The answer is simple and it is ‘no’, at least as things stand at the moment. In its judgment in Römer, the Court stressed that ‘as European Union law stands at present, legislation on the marital status of persons falls within the competence of the Member States’. Moreover, the drafters of the EU Charter of Fundamental Rights seemed to share the same view, when in the Explanations Relating to the Charter of Fundamental Rights, it was pointed out that the Charter Article providing the right to marry (Article 9) ‘neither prohibits nor imposes the granting of the status of marriage to unions between people of the same sex’.

Because matters that fall within the ambit of family law are (usually) matters for which there is no European consensus and for which it is believed that each Member State should be left alone to make its own choices, family law is an area in which the EU has no competence to legislate. Thus, it is the Member States that can decide in situations that fall within their jurisdiction, who can marry whom, the requirements for divorce, adoption issues, the regulation of assisted reproduction, and any other issues falling within the ambit of family law. The legal recognition of same-sex relationships is no exception to this, and, hence, it is up to each Member State to decide whether it will allow in its territory two persons of the same sex to marry. This has resulted in an EU which is divided between the (mostly northern and western) Member States which have opened marriage to same-sex couples,[i] and the (mostly central and eastern) Member States which have not,[ii] with some Member States having a constitutional ban on opening marriage to same-sex couples.[iii]

Does the EU Require Member States to Recognise Same-Sex Marriages Lawfully Performed In Another Member State?

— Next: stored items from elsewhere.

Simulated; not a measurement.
{"formula": "Ru2FeSi", "space_group": "Fm-3m", "property": "phonon-limited electrical resistivity", "method": {"name": "Harmonic phonons and their coupling to each spin's electrons by linear response in PBEsol, without spin–orbit coupling, and then the Boltzmann equation with the spins held in the ground state's order, whose result our own script scales to the converged plasma energies", "program": "dft", "known_error": "It leaves out magnons and disorder of the spins, and in our tests it gave 0.24 to 0.79 times the measured resistivities of seven magnets that are ordered at 300 K, and Fe's current a polarisation of 21%, against 77% measured in a film (arXiv:2412.20531)."}, "notes": ["The mesh of phonons stands for a supercell 12 Å wide.", "The current is shared between the spins by Ziman's formula, as if only phonons scattered, and no collision flipped a spin.", "Magnons and disorder of the spins are left out. They add to the resistivity and mix the two spins' currents, the more so the nearer the ordering temperature is, which isn't calculated here.", "A magnet's phonons are interpolated plainly, with no correction from the mesh for the Fermi surface, which can put λ a fifth or more off.", "These numbers are for spins that are held in order, which can itself make directions differ. If the real crystal orders only below 300 K, or not at all, then at 300 K its current isn't polarised, and any disordered moments may scatter more than the phonons do.", "It's in PBEsol since we don't run r²SCAN's linear response on magnets.", "The remaining notes are on the crystal's structure and ground state.", "r²SCAN can give a metal moments that are too large, or that the real one lacks, and can choose the wrong order."], "caution": "Some of these results are doubtful; see the notes after them.", "structure": {"cell": {"a": 5.872}, "sites": [["Ru", "8c", 0.25, 0.25, 0.25], ["Fe", "4a", 0, 0, 0], ["Si", "4b", 0.5, 0.5, 0.5]], "relaxed_in": "r²SCAN", "starting_structure": "a calculated one from the Materials Project"}, "values": {"resistivity_300K_microohm_cm": 19, "current_weighted_mean_free_path_300K_nm": 7.1, "currents_spin_polarisation_towards_the_majority_percent": 15, "carriers_by_spin": {"majority": {"plasma_energy_eV": 4.1, "states_at_fermi_level_per_eV_per_atom": 0.6, "electron_phonon_coupling_lambda": 0.46, "transport_electron_phonon_coupling": 0.53}, "minority": {"plasma_energy_eV": 1.9, "states_at_fermi_level_per_eV_per_atom": 0.15, "electron_phonon_coupling_lambda": 0.13, "transport_electron_phonon_coupling": 0.14}}}, "ground_state": {"method": "r²SCAN", "program": "dft", "energy_above_hull_meV_per_atom": 0, "magnetic_order": "ferromagnetic"}, "notes_on_the_results": {"notes": ["The values aren't for the structure given, but for the one to which it relaxes again in PBEsol, where its volume is 1.8% smaller. The moments within its atoms' spheres are 12% below the ground state's, and its net moment is 3.71 μB per formula unit, against the ground state's 4.08.", "Any mean free path isn't scaled to the converged plasma energies, and its convergence wasn't checked. With an eighth of the points on the mesh for the Fermi surface, the resistivity differs by under 1%. For any spin that carries much of the current, the full mesh's density of states is within 3% of the converged one. The phonons' own mesh wasn't refined. The phonons were calculated directly at none of the wavevectors that would double the primitive cell, so an instability there could be missed."]}, "run_times": {"this_property": ["PBEsol single point (4 atoms, 6×6×6 k-mesh, spin-polarised): 5 s on 4 vCPUs (AMD EPYC).", "PBEsol relaxation, 2 runs (4 atoms, spin-polarised): 8 s (9×9×9 k-mesh, 5 steps) and 11 s (16×16×16 k-mesh, 4 steps) on 4 vCPUs (AMD EPYC).", "PBEsol DFPT electron–phonon coupling with its ground state and Boltzmann resistivity (4 atoms, 9×9×9 k-mesh, 3×3×3 q-mesh, 24×24×24 fine k- and q-mesh, spin-polarised): 5.2 min on 16 vCPUs (AMD EPYC).", "Together these used 85 vCPU-minutes."]}}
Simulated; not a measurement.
{"formula": "Ti4RhPd3", "space_group": "P4/mmm", "property": "relaxed structure and formation energy", "method": {"name": "r²SCAN", "program": "dft", "known_error": "On alloys and other crystals with few anions or none in our tests, it missed measured formation enthalpies by 0.05 eV per atom and volumes by 1.5% on average. Its competing phases and elements may have used any of our builds. Put on one zero, their energies agreed within 0.13 meV per atom in nine of ten, but about one magnetic run in fifty ended in another state."}, "notes": ["A learned potential took the relaxation's first steps, and DFT finished it. No distortion of lower symmetry was looked for, except any that an order of spins or orbitals brings, so the crystal may be unstable against one.", "The hull is built from a list of measured and predicted phases of these elements, in the same method. Most of those were relaxed by a learned potential and then loosely by DFT, which in a few left the potential's cell as it was.", "In our tests the cohesive energies of 22 transition metals missed by 0.4 eV per atom on average, and a compound carries its elements' errors in proportion.", "The states at the Fermi level are averaged over about 0.1 eV.", "A label such as Ti1 counts that element's sites, in the structure's order.", "The formation energy is relative to ω-Ti (lower in r²SCAN than its usual form), fcc Rh and fcc Pd (ferromagnetic in r²SCAN, unlike the real metal; the moments lower that metal by about 10 meV per Pd atom).", "Our list of phases has no other structure of this formula, so none was compared.", "r²SCAN can give a metal moments that are too large, or that the real one lacks, and can choose the wrong order."], "values": {"formation_energy_eV_per_atom": -0.603, "energy_above_hull_meV_per_atom": 31, "cohesive_energy_eV_per_atom": 5.16, "band_gap_eV": 0.0, "states_at_fermi_level_per_eV_per_atom": 0.85, "unenhanced_sommerfeld_coefficient_mJ_per_K2_per_mol_of_atoms": 2.01, "density_g_per_cm3": 8.33, "volume_Å3_per_atom": 15.29, "magnetic_order": "antiferromagnetic", "kind_of_order_is_decided_in_this_method": true, "net_moment_μB_per_formula_unit": 0.0, "dimensions_of_bonding": 3, "is_polar": false, "nearest_neighbours_Å": {"Ti–Rh": 2.68, "Ti–Pd": 2.77}, "neighbours": {"Ti1": "4 Rh at 2.68 Å, 4 Pd at 2.78 Å and 4 Ti at 2.86 Å [cuboctahedron]", "Ti2": "8 Pd (4 at 2.77 and 4 at 2.79 Å) and 4 Ti at 2.86 Å [cuboctahedron]", "Rh": "8 Ti at 2.68 Å and 4 Rh at 2.86 Å [cuboctahedron]", "Pd1": "8 Ti at 2.77 Å and 4 Pd at 2.86 Å [cuboctahedron]", "Pd2": "8 Ti (4 at 2.78 and 4 at 2.79 Å) and 4 Pd at 2.86 Å [cuboctahedron]"}, "shortest_distances_of_other_pairs_Å": {"Rh–Pd": 3.67}, "lowest_mixture_of_other_formulas": [{"formula": "Ti2Pd3", "space_group": "Cmcm", "share_of_atoms": 0.625, "formation_energy_eV_per_atom": -0.616, "structure_is_from": "the Materials Project"}, {"formula": "Ti2Rh", "space_group": "I4/mmm", "share_of_atoms": 0.375, "formation_energy_eV_per_atom": -0.667, "structure_is_from": "the Materials Project"}], "energy_above_that_mixture_meV_per_atom": 31}, "structure": {"cell": {"a": 2.859, "c": 14.962}, "sites": [["Ti", "2g", 0, 0, 0.1172], ["Ti", "2g", 0, 0, 0.3733], ["Rh", "1c", 0.5, 0.5, 0], ["Pd", "1d", 0.5, 0.5, 0.5], ["Pd", "2h", 0.5, 0.5, 0.2452]], "relaxed_in": "r²SCAN", "before_relaxation": {"source": "a calculated one from the Alexandria database", "space_group": "P4/mmm", "cell": {"a": 2.871, "c": 15.044}, "sites": [["Ti", "2g", 0, 0, 0.1172], ["Ti", "2g", 0, 0, 0.3732], ["Rh", "1c", 0.5, 0.5, 0], ["Pd", "1d", 0.5, 0.5, 0.5], ["Pd", "2h", 0.5, 0.5, 0.2456]]}}, "run_times": {"relaxation_and_ground_state": ["The learned potential PET-MAD, first guess at the structure, which DFT may not use (8 atoms): 9 s on 4 vCPUs (Intel Xeon).", "r²SCAN single point, 17 runs: from 5 s (8 atoms, 72 k-points, spin-polarised) to 54 s (8 atoms, 864 k-points, spin-polarised) on 4 vCPUs (AMD EPYC), summing to 6.8 min.", "r²SCAN single point, 8 runs (16 atoms, 200 k-points, spin-polarised, light settings): 16 to 27 s each on 16 vCPUs (AMD EPYC), summing to 2.9 min.", "r²SCAN relaxation, 3 runs (8 atoms, spin-polarised): from 7 s (324 k-points, 5 steps) to 25 s (864 k-points, 4 steps) on 16 vCPUs (AMD EPYC), summing to 56 s.", "r²SCAN single point, 4 runs (16 atoms, 200 k-points, spin-polarised, light settings): 41 to 53 s each on 16 vCPUs (AMD EPYC), summing to 3.2 min.", "r²SCAN single point, 4 runs (16 atoms, 196 k-points, spin-polarised, light settings): 64 s to 3.6 min each on 4 vCPUs (AMD EPYC), summing to 9.1 min.", "r²SCAN single point with band energies (8 atoms, 864 k-points, bands at 175 k-points, spin-polarised): 29 s on 16 vCPUs (AMD EPYC).", "Together these used 3.1 vCPU-hours."]}}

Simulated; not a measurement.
{"formula": "Eu7H12Br2", "space_group": "P-6", "property": "effective masses", "method": {"name": "r²SCAN without spin–orbit coupling or phonons, as the bare bands' conductivity masses, averaged over each edge's carriers at 300 K", "program": "The DFT code and BoltzTraP2 26.3.1", "known_error": "We have no test on magnets or on bands as narrow as its holes', whose masses depend strongly on the functional, and whose real carriers often hop as small polarons."}, "notes": ["A carrier's mass is the harmonic mean over directions.", "The distance to the next band is the least at one k-point, among the states within 0.1 eV of the edge.", "A density-of-states mass is that of one band with both spins which would hold as many carriers.", "Spin–orbit coupling on its heavy atoms can change the masses markedly.", "Spin–orbit coupling splits a degenerate valence top, and can make the holes' density-of-states mass lighter.", "The moments are held in their order, which a real crystal may have lost at 300 K. Another order, even of nearly the same energy, can halve or double a heavy mass.", "Values are capped at 50 mₑ. A heavier mass is only rough, and the interpolation's noise can make it far too light.", "r²SCAN puts europium's filled 4f states too high, so the holes here may be theirs where a real crystal's aren't.", "Coordinates of k are in the reciprocal axes of the conventional cell.", "The remaining notes are on the crystal's structure and ground state.", "r²SCAN can make the volume of a compound of divalent Eu 5% too small.", "r²SCAN puts europium's filled 4f states too high, so the real gap may be much wider than r²SCAN's.", "r²SCAN can choose the wrong magnetic order, or give one to a crystal that really has none."], "caution": "Some of these results are doubtful; see the notes after them.", "structure": {"cell": {"a": 9.763, "c": 3.895}, "sites": [["Eu", "1a", 0, 0, 0], ["Eu", "3j", 0.4045, 0.1011, 0], ["Eu", "3k", 0.108, 0.7153, 0.5], ["H", "3j", 0.1234, 0.2749, 0], ["H", "3j", 0.4261, 0.3661, 0], ["H", "3k", 0.0511, 0.4377, 0.5], ["H", "3k", 0.2134, 0.1078, 0.5], ["Br", "1c", "1/3", "2/3", 0], ["Br", "1f", "2/3", "1/3", 0.5]], "relaxed_in": "r²SCAN", "starting_structure": "a guess, made by putting other elements into another crystal's structure, and relaxing or resizing it with learned potentials"}, "values": {"electron_mass_mₑ": 2.1, "electron_masses_by_direction_mₑ": {"in the ab plane": 4.3, "along c": 1.0}, "electron_density_of_states_mass_mₑ": 4.3, "effective_density_of_conduction_states_at_300_K_per_cm3": 2.2e+20, "conduction_bottom_at": "near k = (0.16, 0.16, 0)", "distance_to_the_next_conduction_band_of_its_spin_eV": 0.02, "distance_to_the_conduction_bottom_of_the_other_spin_eV": 0.62, "hole_mass_mₑ": "over 50", "hole_masses_by_direction_mₑ": {"in the ab plane": "over 50", "along c": "over 50"}, "hole_density_of_states_mass_mₑ": 45, "effective_density_of_valence_states_at_300_K_per_cm3": 7.5e+21, "valence_top_at": "Γ", "distance_to_the_next_valence_band_of_its_spin_eV": 0.0, "distance_to_the_valence_top_of_the_other_spin_eV": "over 3"}, "ground_state": {"method": "r²SCAN", "program": "dft", "energy_above_hull_meV_per_atom": 1, "magnetic_order": "ferromagnetic"}, "notes_on_the_results": {"notes": ["The valence band comes within 0.02 eV of its top at a point near k = (0.16, 0.16, 0) too.", "Holes, whose edge lies at Γ: 360 mₑ in the ab plane and 63 along c, with a harmonic mean of 140. Their band comes within 0.02 eV of that edge at a point near k = (0.16, 0.16, 0), where the gap counts as direct. Their density-of-states mass, that of one band with both spins which would hold as many carriers as all their valleys do, is 44.9 mₑ. Two bands of one spin meet at the edge, to within 5 meV. The other spin's edge lies about 3.02 eV lower.", "The gap of these bands, 0.77 eV, is well under HSE06's, 2.39, so their edges may be other states than the real ones, or have other shapes."]}, "run_times": {"this_property": ["r²SCAN single point with band energies, 6 runs (21 atoms, 160 k-points, spin-polarised): from 13 s (bands at 1 k-point) to 88 s (bands at 222 k-points) on 16 vCPUs, summing to 5.2 min.", "BoltzTraP2, band interpolation and Boltzmann transport (21 atoms, 53 bands, 482 irreducible k-points): 17 s on 4 vCPUs (AMD EPYC).", "Together these used 84 vCPU-minutes."]}}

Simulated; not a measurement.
{"formula": "Ag3Hg2In3Te8", "space_group": "P-4", "property": "dielectric response", "method": {"name": "r²SCAN perturbation theory for the field, and r²SCAN+rVV10 finite displacements for the vibrations, at 0 K", "program": "dft", "known_error": "In our tests against measurements, in r²SCAN, electronic permittivities were typically 5% off (81 crystals)."}, "notes": ["The remaining notes are on the crystal's structure and ground state.", "The ground state's band edges weren't searched for again with spin–orbit coupling, so its gap with that may be too wide. The ground state's two gaps alone don't show whether spin–orbit coupling has inverted the bands.", "r²SCAN+rVV10 puts Cu's and Ag's filled d levels too high, so such a compound's gap is typically 0.6 to 1.1 eV too narrow, and can close.", "With spin–orbit coupling a gap in r²SCAN+rVV10 is usually too narrow, unless the bands are inverted, so it needn't be nearer the real one than the gap without."], "caution": "Some of these results are doubtful; see the notes after them.", "structure": {"cell": {"a": 6.488, "c": 12.83}, "sites": [["Ag", "1a", 0, 0, 0], ["Ag", "2g", 0, 0.5, 0.2454], ["Hg", "1b", 0, 0, 0.5], ["Hg", "1d", 0.5, 0.5, 0.5], ["In", "1c", 0.5, 0.5, 0], ["In", "2g", 0, 0.5, 0.7504], ["Te", "4h", 0.2463, 0.2478, 0.1237], ["Te", "4h", 0.2452, 0.747, 0.3711]], "relaxed_in": "r²SCAN+rVV10", "starting_structure": "a calculated one from the Materials Project"}, "values": {"static_permittivity": null, "electronic_permittivity": null, "ionic_permittivity": null, "refractive_index": null, "principal_refractive_indices": null, "birefringence": null, "reflectance_below_the_gap": null, "electronic_polarisability_Å3_per_formula_unit": null, "static_permittivity_tensor": null, "electronic_permittivity_tensor": null, "born_charges_e": null, "infrared_active_frequencies_cm-1": null, "permittivity_that_each_adds": null, "other_optical_frequencies_cm-1": null, "highest_polar_longitudinal_frequency_cm-1": null}, "ground_state": {"method": "r²SCAN+rVV10", "program": "dft", "energy_above_hull_meV_per_atom": 3, "magnetic_order": "none"}, "notes_on_the_results": {"notes": ["The numbers that follow are only as calculated, and are too unsure to count as results. In r²SCAN+rVV10 the least direct gap is only 0.27 eV, under our limit of 0.3 eV, below which the response to a field may not be converged.", "Electronic permittivity ε∞, with the ions held: 11.20 in the plane of a and b and 11.37 along c, with a mean of 11.26. Well below the gap and above the vibrations, the mean gives a refractive index of 3.355, and the birefringence is 0.026, with the higher index for a field along c. The least direct gap is only 0.27 eV in r²SCAN+rVV10, whose gaps are usually too narrow, so the electronic permittivity and the figures that grow with it may be too large. In our tests r²SCAN's ε∞ was 7% above measurement in GaAs, but 29% in Cu₂O, whose band edge has d states.", "Born charges in e, as means over directions, with their range over an element's sites: Ag +1.21 to +1.22, Hg +2.81 to +2.87, In +2.81 to +2.87, Te −2.37 to −2.08.", "Static permittivity, with the ions free and the cell held: 15.7 in the plane of a and b and 14.9 along c, with a mean of 15.5. Of the 4.21 that the ions add to the mean permittivity, 0.88 comes from the vibration at 121 cm⁻¹ (kinetic energy 67% Te and 21% Hg), 0.60 from that at 128 cm⁻¹ (56% Te and 29% Ag) and 0.58 from that at 19 cm⁻¹ (42% Hg, 30% Te and 25% Ag). The polar vibrations' mean frequency, weighted by what each adds and taken over inverse squares, is 40 cm⁻¹.", "Optical vibrations at Γ, without the longitudinal shift, run from 16 to 172 cm⁻¹, and number 45. The lowest optical vibration's kinetic energy is 76% Hg and 22% Te, and the highest one's 51% In and 49% Te. With the field that a long polar wave brings, the highest frequency in any direction is 175 cm⁻¹, and that vibration's kinetic energy is 57% In and 42% Te.", "The lowest frequency is too near zero to tell whether the crystal would distort, since for such a vibration a real one under 20 cm⁻¹ can't be told from an imaginary one.", "Spin–orbit coupling more than halves the gap in r²SCAN+rVV10, so these values, which leave it out, may be far off."]}, "run_times": {"this_property": ["r²SCAN+rVV10 finite-difference Γ-point phonons with their ground state (16 atoms, 64 k-points): 6.6 min on 16 vCPUs (AMD EPYC).", "r²SCAN DFPT permittivity and Born charges with their ground state (16 atoms, 64 k-points, further k-points of its own for the field's response): 7.0 min on 16 vCPUs (AMD EPYC).", "Together these used 3.6 vCPU-hours."]}}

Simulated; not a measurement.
{"formula": "BaCaTi2N4", "space_group": "P4mm", "property": "phonon spectrum", "method": {"name": "harmonic phonons by finite displacements in r²SCAN", "program": "Our DFT code for the forces and phonopy 4.13 for the interpolation, with our own scripts for the force constants and sums", "known_error": "In our tests of r²SCAN, 11 of 136 crystals with a measured structure had an imaginary mode, and in 7 crystals whose lowest mode was at 20i to 73i cm⁻¹, VASP's lay within 9 cm⁻¹ of it."}, "notes": ["The force constants are from frozen waves at 8 distinct wavevectors, on a superlattice that is at least 11 Å across.", "The LO–TO splitting is from Born charges and ε∞ found by perturbation theory in our DFT code with r²SCAN.", "The optical frequencies at Γ are without the shift of the longitudinal modes.", "The zone's boundary is listed only where a wave doubles the cell.", "The dispersion's lines are in the reciprocal axes of the conventional cell, and run from Γ up to the wave that doubles the primitive cell. A point with * is interpolated, which is least sure for the lowest branches, and can make a real mode imaginary. At ζ = 0 the longitudinal modes have their shift for that direction.", "A negative frequency is an imaginary one."], "caution": "Some of these results are doubtful; see the notes after them.", "values": {"has_imaginary_modes": true, "most_imaginary_frequency_cm-1": -19, "most_imaginary_at": "Z", "highest_frequency_cm-1": 862, "optical_frequencies_at_gamma_cm-1": [65, 65, 116, 116, 134, 169, 204, 204, 300, 300, 312, 314, 365, 365, 411, 411, 542, 634, 634, 689, 816], "highest_longitudinal_frequency_at_gamma_cm-1": 862, "frequencies_at_zone_boundary_cm-1": {"Z": [-19, -19, 88, 88, 99, 99, 114, 124, 199, 201, 201, 308, 308, 317, 326, 362, 362, 412, 412, 537, 635, 635, 790, 862], "A": [21, 21, 116, 122, 122, 140, 190, 190, 237, 237, 282, 285, 285, 313, 393, 393, 443, 471, 471, 473, 653, 685, 770, 800], "M": [43, 43, 85, 85, 105, 143, 187, 187, 238, 238, 283, 309, 309, 329, 380, 380, 443, 473, 474, 474, 654, 692, 769, 791], "R": [87, 90, 96, 99, 126, 158, 168, 180, 206, 251, 299, 308, 347, 365, 393, 394, 426, 477, 540, 553, 617, 653, 735, 784], "X": [88, 96, 99, 106, 152, 159, 168, 178, 204, 251, 271, 307, 339, 364, 393, 401, 435, 483, 540, 552, 621, 669, 730, 767]}, "dispersion_cm-1": {"(ζ, 0, 0)": {"ζ = 0": [0, 0, 0, 65, 107, 116, 121, 134, 169, 204, 207, 300, 301, 312, 314, 365, 365, 411, 542, 633, 634, 680, 689, 816], "ζ = 1/8*": [34, 47, 66, 76, 110, 119, 119, 152, 174, 210, 221, 302, 304, 313, 327, 368, 379, 422, 528, 629, 635, 680, 694, 810], "ζ = 1/4*": [68, 70, 96, 96, 123, 135, 137, 163, 201, 225, 247, 300, 309, 330, 363, 376, 409, 454, 500, 614, 633, 678, 707, 795], "ζ = 3/8*": [82, 89, 100, 103, 145, 153, 157, 170, 213, 243, 263, 309, 322, 354, 388, 394, 431, 482, 498, 586, 625, 672, 722, 777], "ζ = 1/2": [88, 96, 99, 106, 152, 159, 168, 178, 204, 251, 271, 307, 339, 364, 393, 401, 435, 483, 540, 552, 621, 669, 730, 767]}, "(ζ, ζ, 0)": {"ζ = 0": [0, 0, 0, 65, 107, 116, 121, 134, 169, 204, 207, 300, 301, 312, 314, 365, 365, 411, 542, 633, 634, 680, 689, 816], "ζ = 1/8*": [30, 48, 67, 91, 112, 128, 129, 158, 184, 223, 229, 294, 304, 313, 330, 380, 387, 431, 517, 613, 643, 686, 701, 805], "ζ = 1/4": [55, 68, 83, 107, 118, 141, 155, 166, 232, 254, 272, 274, 303, 336, 359, 417, 418, 456, 474, 557, 648, 696, 733, 790], "ζ = 3/8*": [51, 79, 81, 104, 112, 138, 176, 179, 239, 242, 293, 299, 300, 349, 362, 415, 454, 455, 460, 495, 651, 694, 760, 787], "ζ = 1/2": [43, 43, 85, 85, 105, 143, 187, 187, 238, 238, 283, 309, 309, 329, 380, 380, 443, 473, 474, 474, 654, 692, 769, 791]}, "(0, 0, ζ)": {"ζ = 0": [0, 0, 0, 65, 65, 116, 116, 169, 204, 204, 212, 300, 300, 312, 314, 365, 365, 411, 411, 545, 634, 634, 787, 862], "ζ = 1/8*": [-9, -9, 31, 68, 68, 114, 114, 167, 204, 204, 209, 301, 301, 314, 314, 365, 365, 411, 411, 544, 634, 634, 788, 862], "ζ = 1/4*": [-15, -15, 62, 74, 74, 110, 110, 159, 203, 203, 204, 304, 304, 315, 319, 364, 364, 411, 411, 541, 635, 635, 789, 862], "ζ = 3/8*": [-18, -18, 82, 82, 91, 104, 104, 142, 200, 202, 202, 307, 307, 316, 324, 362, 362, 412, 412, 539, 635, 635, 789, 862], "ζ = 1/2": [-19, -19, 88, 88, 99, 99, 114, 124, 199, 201, 201, 308, 308, 317, 326, 362, 362, 412, 412, 537, 635, 635, 790, 862]}}, "density_of_states": {"bin_width_cm-1": 50, "percent_of_modes": [2, 11, 13, 8, 8, 7, 8, 8, 6, 7, 3, 2, 4, 4, 3, 5, 1, 0], "percent_imaginary": "<0.1"}, "mean_frequency_cm-1": null, "zero_point_energy_meV_per_atom": null, "vibrational_entropy_J_per_K_mol_atoms": null, "isochoric_heat_capacity_J_per_K_mol_atoms": null}, "structure": {"cell": {"a": 3.898, "c": 7.773}, "sites": [["Ba", "1a", 0, 0, 0], ["Ca", "1b", 0.5, 0.5, 0.3236], ["Ti", "1a", 0, 0, 0.5742], ["Ti", "1b", 0.5, 0.5, 0.744], ["N", "1a", 0, 0, 0.3398], ["N", "1b", 0.5, 0.5, 0.979], ["N", "2c", 0.5, 0, 0.6577]], "relaxed_in": "r²SCAN", "starting_structure": "a calculated one from the Open Quantum Materials Database"}, "ground_state": {"method": "r²SCAN", "program": "our DFT code", "energy_above_hull_meV_per_atom": 49, "magnetic_order": "none"}, "notes_on_the_results": {"notes": ["There are imaginary modes at 1 of the 8 wavevectors that were calculated. The lowest calculated mode is 19i cm⁻¹ at Z. It has 33% of its kinetic energy on Ba, 24% on Ca, 23% on N and 21% on Ti, and moves the atoms mostly perpendicular to c. N moves furthest. So the crystal would probably distort at 0 K, unless zero-point motion prevents it. Heat can make such a structure stable, which harmonic phonons can't show.", "The sums over the modes don't count as values, since they need every mode to be real. With every imaginary mode taken as a real one of the same size, the sums over the zone give a mean frequency of 338 cm⁻¹, a zero-point energy of 62.9 meV per atom, and at 298 K an entropy of 22.2 and a heat capacity of 19.4 J/(K·mol of atoms).", "The remaining notes are on the crystal's structure and ground state.", "At its size, the gap in r²SCAN is typically 20 to 40% too narrow, by our tests, and can be under half the real one."]}, "run_times": {"this_property": ["Our DFT code, r²SCAN single point, 15 runs (8 atoms, 256 k-points): 18 to 34 s each on 4 vCPUs (Intel Xeon), summing to 7.9 min.", "Our DFT code, r²SCAN single point, 47 runs: from 10 s (16 atoms, 128 k-points) to 58 s (32 atoms, 64 k-points) on 16 vCPUs, summing to 24 min.", "Our DFT code, r²SCAN DFPT permittivity and Born charges with their ground state (8 atoms, 192 k-points, further k-points of its own for the field's response): 14 s on 16 vCPUs (AMD EPYC).", "phonopy, phonon spectrum and thermal properties from given force constants (8 atoms): 2 s on 4 vCPUs (AMD EPYC).", "phonopy, phonon density of states from given force constants (8 atoms): 2 s on 4 vCPUs (AMD EPYC).", "phonopy, phonon dispersion from given force constants (8 atoms): 1 s on 4 vCPUs (AMD EPYC).", "Together these used 7.0 vCPU-hours."]}}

Even when the EU does not have the competence to make legislation in a certain area, this does not mean that the Member States have a carte blanche when exercising their powers in that field. This is because Member States must ensure that when they take action in an area which falls to be regulated exclusively by them, they comply with their obligations under EU law.

The next important question, therefore, is what happens to married same-sex couples comprised of (at least) one Union citizen, who move between Member States? If they move to a Member State which has not opened same-sex marriage to its own nationals, do they lose their status as a married couple and, with it, the automatic EU law right to move and reside to the host State together as a couple? Also, once they are within that State’s territory, are they not treated as a married couple for all legal purposes and, hence, are they refused benefits and advantages that are only available to married couples? Or does EU law require Member States which do not offer the option of marriage to same-sex couples in their own territory, to, nonetheless, recognise the status of same-sex couples who lawfully contracted their marriage in another Member State? The answer to this question is not entirely clear.

The reason behind this uncertainty is that the EU legislation which makes provision for the rights (including family reunification rights) of mobile Union citizens, uses the gender- and sexual orientation-neutral term ‘spouse’, without clarifying that this term – at least in this context – refers to both same-sex and opposite-sex spouses. This has proved problematic, because it has been read by some Member States as a licence to refuse to recognise same-sex marriages contracted in other Member States.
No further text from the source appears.